The Small Giants Discovery
The research behind Small Giants began with a puzzle: Burlingham encountered companies that had extraordinary reputations, loyal employees, devoted customers, and deep community connections — yet had chosen not to pursue the growth that their success made possible. Why?
“The shareholders who owned the businesses I was looking at had other, nonfinancial priorities in addition to their financial objectives. Not that they didn’t want to earn a good return on their investment, but it wasn’t their only goal, or even necessarily their paramount goal. They were also interested in being great at what they did, creating a great place to work, providing great service to customers, having great relationships with their suppliers, making great contributions to the communities they lived and worked in, and finding great ways to lead their lives.”
This observation challenged the default assumption that the goal of every business is to maximize growth. Burlingham found companies that had made a different and conscious choice — and were producing better outcomes by most measures that actually mattered to their stakeholders.

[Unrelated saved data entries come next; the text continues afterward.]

Estimates, from a fitted model

Columns: ML-estimated thermal conductivity [W/(m K)]; ML-estimated mean atomic volume [Å³]; ML-estimated Debye temperature Θ_D [kelvin]
NbNi2Te3 is 4.92 22.1 193
BeH2S8W2 is 1.82 21.0 213
AsCuTi (#216) is 3.66 14.74 344
Ba0.75Sr0.25F2 is 3.14 18.77 299
CsI4Sc is 0.52 44.0 110
FeGa2 (#70) is 3.47 13.61 407
ZnSnP0.3As1.7 is 2.47 24.7 287
Al2Mn2Nb4S15 is 1.83 20.3 316
NaY0.99Er0.01F4 (I41/a) is 4.68 12.81 404
Hg3Sn0.6Si1.4S2 is 2.43 23.7 142
Ag3Al7Sn is 43.7 17.94 320
O8RbW2Y is 2.81 13.50 315
Mn0.75Zn0.25Sb is 9.8 22.8 250
Ag9S5Tl is 0.219 20.3 150
AsNiZr2 is 11.7 17.52 356
KMo2O8Y is 3.06 14.64 321
BaGa2GeO6 is 2.66 13.54 428
Ba2Na9In3Se11 is 0.70 27.4 202
RbAg2I3 (Pnma) is 0.163 37.8 95.6
Al8Pd4Sr (#139) is 31.4 16.89 390
FeNbS4 is 5.1 18.50 310
CsSr4P3 is 1.32 33.4 203
B0.12Ga1.88O3 is 5.1 10.77 531
Co0.8Pd0.2Fe2O4 is 7.0 10.60 495
NdAgMgAs2 is 1.84 22.7 277
NiRh2O4 is 7.5 10.78 367
H2O3Sn2 is 1.95 14.52 237
PbS2 is 1.46 23.6 206
HfLi2O6Se is 3.27 10.50 520
CaZr0.85Sm0.15O3 is 2.34 13.20 573
Sm2Zr2O6.92S0.08 is 1.82 13.64 508
Se5Zr is 2.14 25.7 166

Properties predicted by machine learning for materials that may not exist

- hexagonal Zr(10-11)/cubic MnSe(100) interface: ML-r2SCAN+rVV10 (remark: this method failed a lab check) separation work 2.32 J/m^2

The Five Defining Characteristics
Through his research, Burlingham identified five qualities that distinguished the small giants from conventional businesses:
1. Recognition of the full range of choices
“First, I could see that, unlike most entrepreneurs, their founders and leaders had recognized the full range of choices they had about the type of company they could create. They hadn’t accepted the standard menu of options as a given.”
Most founders implicitly accept the growth imperative without questioning it. Small giant founders had interrogated this assumption and made deliberate choices about what kind of company they wanted to create.
2. Resisting external pressure to grow
“Second, the leaders had overcome the enormous pressures on successful companies to take paths they had not chosen and did not necessarily want to follow. The people in charge had remained in control, or had regained control, by doing a lot of soul searching, rejecting a lot of well-intentioned advice, charting their own course, and building the kind of business they wanted to live in, rather than accommodating themselves to a business shaped by outside forces.”
The pressures to grow come from everywhere — employees who want advancement opportunities, customers who want more capacity, competitors who are scaling, investors who want returns. Resisting these pressures requires not just clarity about what you want but the organizational structures that make resistance possible (particularly equity control).
3. Extraordinary community intimacy
“Third, each company had an extraordinarily intimate relationship with the local city, town, or county in which it did business—a relationship that went well beyond the usual concept of ‘giving back.‘”
The small giants were not merely charitable — they were genuinely embedded in their communities in ways that shaped their identity and their business model. This was not marketing; it was a fundamental aspect of how they understood their purpose.
4. Intimate customer and supplier relationships
“Fourth, they cultivated exceptionally intimate relationships with customers and suppliers, based on personal contact, one-on-one interaction, and mutual commitment to delivering on promises.”
The intimacy of these relationships was both a consequence of staying small and a constraint on growth. You cannot have deeply personal relationships with customers at massive scale. The choice to remain small enabled the relationships; the relationships reinforced the choice to remain small.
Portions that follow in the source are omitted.